How can we be sure that anything we perceive exists independent of our perception of it? In dream, as in waking, we perceive many phenomena, including a body that we mistake to be ourself and a world that seems to be outside ourself, and so long as we are dreaming we assume that all those phenomena exist independent of our perception of them, but when we wake up we recognise that they were all only our own mental fabrication and therefore did not exist independent of our perception of them.
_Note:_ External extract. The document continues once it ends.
We ran rev-vdW-DF2 on the band of the Ge-H stretch of GeH bonded to two Ge (one mode per cell) at the reacting site after the step GeH3* → GeH* + H2(g) (at two bonded surface atoms (Ge-GeH3 and Ge-H)) on Si(110) surface with all other sites capped by H (1.3 nm² cell) (remark: not checked against measurements; the product may have lower forms) and found that its infrared intensity (per cell, field normal to the surface) is 1.4 km/mol. When the band of the Si-H stretch of SiH bonded to two Cl and O (one mode per cell) at the reacting site after the step O-H* + SiHCl3 → O-SiHCl2* + HCl on amorphous SiO$_2$ surface with 4.1 OH groups per nm² (1.5 nm² cell) is calculated with DFT-PBEsol (remark: not checked against measurements; one small patch, and a learned potential made the glass; the product may have lower forms), the infrared intensity (per cell, field normal to the surface) is 7.0 km/mol. When the band of the N-H stretch of hydrogen-bonded NH bonded to two Si (9 modes per cell) on β-Si$_3$N$_4$(0001) with 6.0 OH/nm² and 6.0 NH/nm² (1.5 nm² cell) is calculated with DFT-PBEsol (remark: not checked against measurements; rough, from few k-points), the infrared intensity (per cell, summed over both in-plane directions) is 6500 km/mol.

Why then should we assume that what we perceive in waking is not likewise just a mental fabrication?
According to Bhagavan any state that we take to be waking is just a dream, so all that we perceive is just a mental fabrication. Though we believe that we are a physical body living in a physical world, all these physical phenomena are actually just mental phenomena (images in our mind created by ourself) like all the seemingly physical phenomena that we perceive in a dream.
You say that ‘thoughts are an illusion’, but what exactly do you mean by ‘thoughts’? In its broadest sense ‘thoughts’ mean mental phenomena of any kind whatsoever, and this is the sense in which Bhagavan uses this term. Therefore, if any state that we take to be waking is just a dream, any world we perceive is just a collection of mental phenomena, which is why he says in the fourth paragraph of Nāṉ Ār?, ‘நினைவுகளைத் தவிர்த்து ஜகமென்றோர் பொருள் அன்னியமா யில்லை’ (niṉaivugaḷai-t tavirttu jagam-eṉḏṟōr poruḷ aṉṉiyamāy illai), ‘Excluding thoughts [or ideas], there is not separately any such thing as world’, and in the fourteenth paragraph, ‘ஜக மென்பது நினைவே’ (jagam eṉbadu niṉaivē), ‘What is called the world is only thought’.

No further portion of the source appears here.